No new problems were found according to the checks applied

View the detailed Qodana report

To be able to view the detailed Qodana report, you can either:

Register at Qodana Cloud and configure the action
Use GitHub Code Scanning with Qodana
Host Qodana report at GitHub Pages
Inspect and use qodana.sarif.json (see the Qodana SARIF format for details)

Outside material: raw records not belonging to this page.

DFT results

Calculations on Ti2VCo3 (space group P4/mmm) with r2SCAN yield a formation enthalpy of -0.32 eV atom⁻¹. In experiments on Zn2TiO4 (Fd-3m), the formation enthalpy is -393.1 kcal/mol, or -2.435 eV/atom (298 K). With r2SCAN, we obtain for Zn2TiO4 (space group C2/m) a formation enthalpy of -2.30 eV atom⁻¹. Calculations on Hf3Mn2Ga4 (space group C2/m) with r2SCAN yield a formation enthalpy of -0.42 eV atom⁻¹. Calculations on Zn2VO4(OH) (space group Pnma) with r2SCAN yield a formation enthalpy of -1.93 eV atom⁻¹. Calculations on SrYPt2Ga2 (space group P-3m1) with r2SCAN yield a formation enthalpy of -1.04 eV atom⁻¹. Calculations on SrCaCd2O4 (space group Cmmm) with r2SCAN yield a formation enthalpy of -2.16 eV atom⁻¹. With r2SCAN+rVV10, we obtain for Li3Nd2SmTe6 (space group C2/m) a formation enthalpy of -1.53 eV atom⁻¹. With r2SCAN+rVV10, we obtain for YSc3Te6 (space group P21/m) a formation enthalpy of -1.46 eV atom⁻¹.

Computed values

At the DFT-r2SCAN level, orthorhombic NiO2Sb (C222_1, orthorhombic) (+3% strain along [100], no Poisson relaxation) shows a ⟨dNN⟩ of 2.019 Å, a minimum first-shell coordination distance d_min of O of 2.017 Å and a maximum distance from O to its first-shell neighbors of 2.309 Å.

compound & space group & case & method & electron affinity [eV] & measured \\
\hline
α-tin(II) oxide & P4/nmm, no. 129 & isolated sheet, 5 layers thick & PBE+D3(BJ) & 4.0 & SnO (P4/nmm): electron affinity = 3.8 eV (printed film about 4 nm thick, UPS) \\
K2HCl & R-3m & (11-20) surface, 4.3 Å film & PBE & 1.0 & - \\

Crystal & Space group & System & Functional & Result \\
\hline
A15 AuTi3 & - & point defect Rh_Au, sublattice concentration 1/8 & N12 & DOS within ~0.4 eV of EF 1.195 states/eV per atom \\
Ni7Pt3Fe4 & P4/mmm & - & GGA-PBEsol & DOS within ~0.4 eV of EF 1.128 states/eV per atom; DOS spin polarization near EF -42.01 %; Hill shear modulus 98.29 GPa; E_VRH 258.0 GPa; elastic modulus C11 412.8 GPa; elastic modulus C12 107.9 GPa \\
Al2Zr6P & P31m & point defect Al_P×, 54-site supercell & r2SCAN+SOC & DOS within ~0.4 eV of EF 0.962 states/eV per atom \\
Cu2Sb-type MnAlGe & P4/nmm & Ni substituting for Al, 1 in 8 & HISS & DOS within ~0.4 eV of EF 0.250 states/eV per atom; DOS spin polarization near EF -10.30 %; cell spin magnetic moment 30.42 Bohr magnetons; maximum site-projected spin moment 4.024 Bohr magnetons \\
La6Bi2AsTe3 & P-1 & - & r2SCAN+SOC & DOS within ~0.4 eV of EF 0.452 states/eV per atom \\
Ti5Se3S & Cm & - & GGA-PBEsol & DOS within ~0.4 eV of EF 0.732 states/eV per atom; mixing energy relative to Ti5Se4 and Ti5S4 in the I4/m structure 1.999 meV per atom \\
Hf4IrAs & P4/mcc & P substituting for As, 1 in 4 & optPBE-vdW & DOS within ~0.4 eV of EF 0.839 states/eV per atom \\
IrMg2Ca & Cmcm & - & WC & DOS within ~0.4 eV of EF 0.435 states/eV per atom \\
InMn7N2 & P4/mmm & point defect Va_N×, 40-site supercell & r²SCAN & DOS within ~0.4 eV of EF 0.532 states/eV per atom; DOS spin polarization near EF -46.67 %; cell spin magnetic moment 96.12 Bohr magnetons; maximum site-projected spin moment 3.807 Bohr magnetons \\
FeRe & Pmma & - & MS-PBEl & DOS within ~0.4 eV of EF 0.928 states/eV per atom \\
Al2Ti5C3 MAX phase & - & point defect Mg_Al, sublattice concentration 1/8 & GGA-PBEsol & DOS within ~0.4 eV of EF 0.397 states/eV per atom \\
Al5W & P-1 & point defect Va_W×, 36-site supercell & HSE & DOS within ~0.4 eV of EF 0.233 states/eV per atom \\
PdHfGe & P31m & point defect Bi_Ge (next to 6 Hf and 3 Pd), sublattice concentration 1/9 & r²SCAN & DOS within ~0.4 eV of EF 0.318 states/eV per atom \\
shandite-type Pb2Pd3Se2 & - & point defect Pb_i×, 28-site supercell & MS-B86bl & DOS within ~0.4 eV of EF 0.301 states/eV per atom \\
TiNb10 & C2/m & Sc substituting for Nb (site 1 of 5), 1 in 30 & GGA-PBEsol & DOS within ~0.4 eV of EF 1.425 states/eV per atom \\
Zn3AgRh2 & Cmmm & point defect Ag_Zn× (14-fold site), 24-site supercell & GGA-PBEsol & DOS within ~0.4 eV of EF 0.260 states/eV per atom \\
Bi4Ag3YBa2 & P-4m2 & point defect Bi_Ag× (4-fold site), 30-site supercell & HSE & DOS within ~0.4 eV of EF 0.244 states/eV per atom \\
Al3Cu3Ni2 & P-62m & - & r2SCAN+rVV10 & DOS within ~0.4 eV of EF 0.291 states/eV per atom \\
Mn2TaS6 & C2/m & - & DFT-LDA & DOS within ~0.4 eV of EF 0.448 states/eV per atom; DOS spin polarization near EF -56.86 %; maximum site-projected spin moment 2.584 Bohr magnetons \\
RuIr3 & C2/m & - & OFR2 & DOS within ~0.4 eV of EF 0.923 states/eV per atom \\
GaPd2SrSi & P4/nmm & - & HSE & DOS within ~0.4 eV of EF 0.469 states/eV per atom \\
Al5NiSc3 & P31m & point defect Sc_Al× (6-fold site), 27-site supercell & GGA-PBEsol & DOS within ~0.4 eV of EF 0.483 states/eV per atom \\
L21 AlCo2Ta & - & point defect Cu_Al, sublattice concentration 1/8 & HSE & DOS within ~0.4 eV of EF 0.375 states/eV per atom; DOS spin polarization near EF -4.35 %; cell spin magnetic moment 15.87 Bohr magnetons; maximum site-projected spin moment 1.403 Bohr magnetons \\
D019 WCo3 & P63/mmc & Ir substituting for W, 1 in 6 & r²SCAN & DOS within ~0.4 eV of EF 0.682 states/eV per atom; DOS spin polarization near EF 2.52 %; cell spin magnetic moment 13.67 Bohr magnetons; maximum site-projected spin moment 0.972 Bohr magnetons \\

Simulation summary

We ran r2SCAN on Li1 Mg4 Sb3 (R3̄m) and found that its heat of formation is -0.54 eV/atom.
We ran r2SCAN on Ag1 Cs2 Rb1 Te2 (Cmcm) and found that its crystallographic density Dx is 4.34 g cm⁻³, its decomposition energy (negative if stable) is 50 meV atom⁻¹ and its E_coh is 2.55 eV/atom.
When Cu7 Sb1 (I4/mmm) is calculated with r2SCAN, the computed energy band gap is 0.00 eV.
When cementite-type Cr₃C is calculated with r2SCAN, the crystallographic density Dx is 7.16 g cm⁻³, the decomposition energy (negative if stable) is 113 meV atom⁻¹, the E_coh is 4.41 eV/atom and the D(EF) is 0.60 per eV per atom.
When Be2 K2 O3 (P1̄) is calculated with r2SCAN, the volume per atom is 15.9 Å3/atom.
When Cs1 Cu4 S2 Se1 (P4/mmm) is calculated with r2SCAN, the total magnetic moment per atom is 0.00 μ_B/atom.
We ran r2SCAN on B2 C2 O7 (R32) and found that its crystallographic density Dx is 2.41 g cm⁻³ and its E_coh is 6.13 eV/atom.
When rubidium hexafluoroplatinate(IV) (P3̄m1) is calculated with r2SCAN (remark: without LO-TO splitting), the highest optical phonon frequency at Γ is 586 cm-1.
We ran HSE06 on silicon disulfide (P2₁/c) and found that its computed energy band gap is 3.95 eV.
When Li4Ti11B6O12 (C2/m) is calculated with r2SCAN, the heat of formation is -2.35 eV/atom.
We ran r2SCAN on Ni2AlO4 (Cmmm) and found that its total magnetic moment per atom is 0.00 μ_B/atom.
When β-lithium thiophosphate is calculated with r2SCAN, the computed energy band gap is 2.95 eV.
{"formula": "(0 0 1)-oriented Ni₄CaSb₂ surface", "sg": "P4₂/mnm, No. 136", "case": "9.8-Å-thick slab", "xc": "DFT (r2SCAN)", "mean distance to the nearest neighbour [Å]": 2.529, "distance between the film's outermost nuclei [Å]": 8.294, "shortest distance between two atoms [Å]": 2.417}
{"formula": "(112̄0)-oriented Zn₆AgZr₂ surface", "sg": "P6/mmm, No. 191", "case": "7.6-Å-thick slab", "xc": "vdW-DF3-opt2", "density of states within about 0.2 eV of the Fermi level [states/eV per atom]": 0.753}
{"formula": "MnTlLi₂Br₆", "sg": "P1̄, No. 2", "xc": "r2SCAN+rVV10", "theoretical widest gap near the Fermi level [eV]": 1.443, "theoretical gap between filled and empty levels [eV]": 0.000}
{"formula": "TlYSeTe", "sg": "R3m, No. 160", "case": "neutral Vac_Y center, 28-site supercell, all Δμ = 0 relative to the elemental phases", "xc": "r2SCAN+SOC", "remark": "doubtful: it includes the strain energy of another functional's geometry", "formation energy [eV]": 6.88}
{"formula": "Al₅BN₃As₃", "sg": "P3m1, No. 156", "case": "Se_As center (site 3 of 3), 1-in-12 replacement", "xc": "DFT-LDA", "remark": "doubtful: it includes the strain energy of another functional's geometry", "substitution energy [eV]": -0.33}
{"formula": "Heusler GaCo₂Fe", "case": "Cr_Fe center, 1-in-8 replacement", "xc": "PBEsol+DMFT", "largest lasting moment of a d shell in the paramagnet [μB]": 2.568, "largest instantaneous moment of a d shell [μB]": 3.007}
{"formula": "(101̄0)-oriented SnZnYb surface", "sg": "P6₃mc, No. 186", "case": "11.9-Å-thick slab", "xc": "DFT (r2SCAN)", "theoretical band gap [eV]": 0.00, "expt.": "bulk SnZnYb (P63mc): band gap 0 eV (metallic, no gap)"}
{"formula": "ZnV₂N", "sg": "R3̄m, No. 166", "case": "neutral Va_Zn center, 28-site supercell, all Δμ = 0 relative to the elemental phases", "xc": "PET-OMat-S (machine-learned potential)", "formation energy [eV]": 1.91}
{"formula": "Ti3Ni3Ge2Si", "sg": "P-62m", "case": "(10-10) surface, 5.3 Å film", "xc": "DFT (PBEsol)", "density of states within about 0.2 eV of the Fermi level [states/eV per atom]": 1.282}
{"formula": "Sc3Ru3Ge2Si", "sg": "P-62m", "case": "neutral Sc-on-Ru antisite, 27-atom cell", "xc": "DFT (r2SCAN)", "density of states within about 0.4 eV of the Fermi level [states/eV per atom]": 0.372}
{"formula": "KLiCu2Cl4", "sg": "I222", "case": "neutral Li-on-Cu antisite, 32-atom cell, from the pure elements", "xc": "hybrid DFT (HSE06)", "formation energy [eV]": -2.12}
{"formula": "Pd₆CrV", "sg": "P4/mmm, No. 123", "xc": "DFT (r2SCAN)", "density of states within about 0.4 eV of the Fermi level [states/eV per atom]": 0.977, "spin polarisation near the Fermi level [%]": 51.28, "largest spin moment on one atom [μB]": 3.504}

Computed values

Li2PdAu [P4/mmm] was studied in DFT (PBEsol), where its electrical resistivity of a square nanowire 8 nm wide at 300 K (with SOC) equals 15.7 μΩ cm. Within DFT (PBEsol), LiIr [#187] is found to have an electrical resistivity of a square nanowire 8 nm wide at 300 K (with SOC) of 15.5 μΩ cm.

To get *.log files or any other Qodana artifacts, run the action with upload-result option set to true,
so that the action will upload the files as the job artifacts:

      - name: 'Qodana Scan'
        uses: JetBrains/[email protected]
        with:
          upload-result: true

Dependencies licenses

Third-party software list

This page lists the third-party software dependencies used in qodana-sarif

Dependency	Version	Licenses
annotations	13.0	Apache-2.0
gson	2.8.9	Apache-2.0
kotlin-stdlib	1.9.21	Apache-2.0

Contact Qodana team

Contact us at [email protected]

Or via our issue tracker: https://jb.gg/qodana-issue
Or share your feedback: https://jb.gg/qodana-discussions

sarif/src/main/java/com/jetbrains/qodana/sarif/baseline/Baseline.kt

avafanasiev · 2023-12-12T21:54:48Z

sarif/src/main/java/com/jetbrains/qodana/sarif/baseline/Baseline.kt

+    undecidedFromBaseline.each { result ->
+        val foundInReport = result.equalIndicators
+            .flatMap(reportIndex::getOrEmpty)
+            .filter(undecidedFromReport::remove)


This is very ineffective.

Yes it is, but it still outperforms a Set based calculation because of the heavy hashCode, at least for the reports I checked (100/1000/10_000 results). The new algorithm also outperforms the old implementation on these.

Do you have a suggestion to improve here?

So running through ArrayList with equals and then removing element from the middle of it is ok?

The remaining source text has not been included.